Newsman: The highest-ranking Americans for the first time in years have visited Venezuela over the weekend. Biden administration officials traveled to Venezuela for talks on potentially allowing the country to sell its oil on the international market, helping to replace Russian fuel. Venezuela’s government released two Americans on Tuesday. The government of President Nicolas Maduro released Gustavo Cárdenas, one of six U.S. Citgo executives detained in 2017, and Jorge Alberto Fernández, who The New York Times says is a Cuban American tourist arrested under terrorism charges for bringing a drone into Venezuela. The Times first reported the news of the pair’s release

Senior Biden administration officials — including the National Security Council’s director for the Western Hemisphere, Juan Gonzalez, and the US special presidential envoy for hostage affairs, Roger Carstens — were dispatched to Caracas over the weekend for talks.  Aside from sanctions relief and oil, they also discussed American citizens currently detained in Venezuela who the US wants to see freed. They include two Green Berets accused of plotting to remove Maduro and a group of energy executives arrested in 2017.
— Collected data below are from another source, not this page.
Simulation summary

Calculations on L12 Fe3Pt ((111) in-plane biaxial strain of +1.5%) with HSE06 hybrid DFT (remark: doubtful: the cells may be in different spin or electronic states, so their differences needn't come from the stated change) yield a lowest optical phonon at the zone centre (negative if imaginary) of 157.2 cm⁻¹.
Calculations on alpha-Sr2VO4 (No. 139) (+3% biaxial (001) strain at constant perpendicular cell length) with PET-OMat-S (machine-learned potential) (remark: without LO-TO splitting) yield a top optical phonon of 577 cm-1. In experiments on unstrained Sr2VO4 (tetragonal K2NiF4-type, I4/mmm), the highest zone-centre phonon is 612 cm⁻¹ (ceramic, 13 K, infrared reflectivity).
With r2SCAN+rVV10, we obtain for PtZr3SSe7 (No. 156) (remark: doubtful: it includes the strain energy of another functional's geometry) an energy of formation of -1.33 eV/atom.
With r2SCAN meta-GGA, we obtain for MnPt2Ga (No. 225) a density of 14.45 g/cm³, a mean distance to the nearest neighbour of 2.679 Å, a lattice constant a of 6.186 Å and a mean distance from the Pt site to its 8 nearest neighbours of 2.679 Å. When it is measured, a = 6.16 Å (L21, 298 K).
With rVV10, we obtain for SnGeSe4 (No. 12) ((100) in-plane biaxial strain of +0.75%) a lowest optical phonon at the zone centre (negative if imaginary) of 54.77 cm⁻¹.
With DFT (PBEsol), we obtain for BaMgZn2Ga2 (No. 164) a volume of 21.5 Å³/atom.
With DFT (PBEsol), we obtain for La2Co5PtAl4 (Cmmm) an energy of formation of -0.46 eV/atom.
With HSE06 hybrid DFT, we obtain for VPbO2 (R-3m) (+2% uniaxial strain along [11-20]) a largest spin moment on one atom of 1.665 μB.
Calculations on BaIrRhO6 (No. 149) (uniaxial strain ε = -1% along [0001]) with r2SCAN meta-GGA yield a lowest optical phonon at the zone centre (negative if imaginary) of 87.75 cm⁻¹.
With rVV10, we obtain for InGaTe5 (Cmc21) a shear modulus (Hill average) of 9.66 GPa, a Young's modulus (Hill average) of 25.20 GPa, a highest zone-centre vibration of the computed cell of 212.0 cm⁻¹, an energy of mixing from In2Te5 and Ga2Te5 in the Cc structure of 6.436 meV/atom and a Poisson's ratio (Hill average) of 0.304.
With GW (G₀W₀@HSE06), we obtain for BaAl2SiSe6 (P1) (+1.2% biaxial strain in the (010) plane) a computed smallest direct gap of 4.180 eV.
With SevenNet-l3i5 (machine-learned potential), we obtain for Ba2HfS2Te2 (No. 139) a shear modulus (Hill average) of 17.82 GPa, a Young's modulus (Hill average) of 46.70 GPa, an elastic constant C11 of 90.31 GPa, an elastic constant C12 of 36.63 GPa, an elastic constant C13 of 19.15 GPa and an elastic constant C33 of 55.95 GPa.
Calculations on Rb2SrMgSb2 (P-4m2) with optB88-vdW (remark: doubtful) yield a hole mass (harmonic mean over directions) of 2.522 m_e.
Calculations on ScGaCu2O4 (No. 164) (SL with (m, n) = (1, 1)) with r2SCAN meta-GGA (remark: doubtful: two programs disagree under PBEsol) yield a mean lattice thermal conductivity at 300 K of 17.26 W/(m K), a lattice thermal conductivity along the c axis at 300 K of 22.69 W/(m K) and a mean lattice thermal conductivity at 300 K with a single isotope of each element of 17.57 W/(m K).
With DFT-LDA, we obtain for Bi2Te2O7 (C2/m) a mean electron mass of 0.64 m_e.
With GFN1-xTB (tight binding), we obtain for In3Al2As4Sb (No. 160) a volume of 25.8 Å³/atom.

One day before the trip, the US made a strange move: The Treasury Department quietly announced a general license — allowing transactions that would otherwise would be prohibited — for a Russian oligarch who is a big investor in Venezuela’s energy market and has close relations with the Maduro regime, according to the announcement posted on the Office of Foreign Assets Control website. The oligarch — Alisher Burhanovich Usmanov — is also an ally of Putin.
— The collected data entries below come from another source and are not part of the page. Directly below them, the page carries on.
DFT results

[DFT-PBE] LuScAl2O6 (Pmc2_1, orthorhombic): formation energy = -3.23 eV/atom
[DFT-r2SCAN] UCu2P2 (P-3m1, trigonal): volume = 16.9 Å³/atom
[DFT-r2SCAN] LaFe2Ni3 (P6/mmm): formation energy = -0.13 eV/atom
[HSEsol] AgI (silver monoiodide) (Cm, monoclinic): calculated least direct gap = 1.38 eV, density = 5.84 g/cm³, energy above competing phases = 28 meV/atom; vs experiment: AgI (P63mc): band gap 2.8 eV; AgI (iodyrite, P63mc): density 5.7 g/cm³ (calculated from X-ray cell)
[DD-r²SCANH with spin-orbit coupling] Li5Te2Br (P3m1, trigonal): calculated band gap = 3.94 eV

 The Treasury Department said that all of his personal assets had been blocked and there would likely be more sanctions to come.

“We are going to work with our allies and partners to design a set of mitigations that allow us to target companies under Usmanov’s control without driving up the price of commodities like nickel, which could inadvertently enrich him,” said a Treasury Department spokesperson.

Washington imposed sanctions on Venezuelan oil in 2019 and closed its embassy in Caracas after deeming Maduro’s election victory in 2018 to be a sham. A US official said Venezuela would need to take several steps before sanctions were lifted, though didn’t specify the conditions.

 US imports from Russia make up a small slice of the energy universe — roughly 8% in 2021, of which only about 3% was crude oil. White House economic officials have been engaged for more than a week in how to manage any decision to cut off those imports, officials say. The Department of Energy reported that in the last two weeks of February, Russian oil imports dropped to zero as US companies cut ties with Russia, effectively implementing their own ban.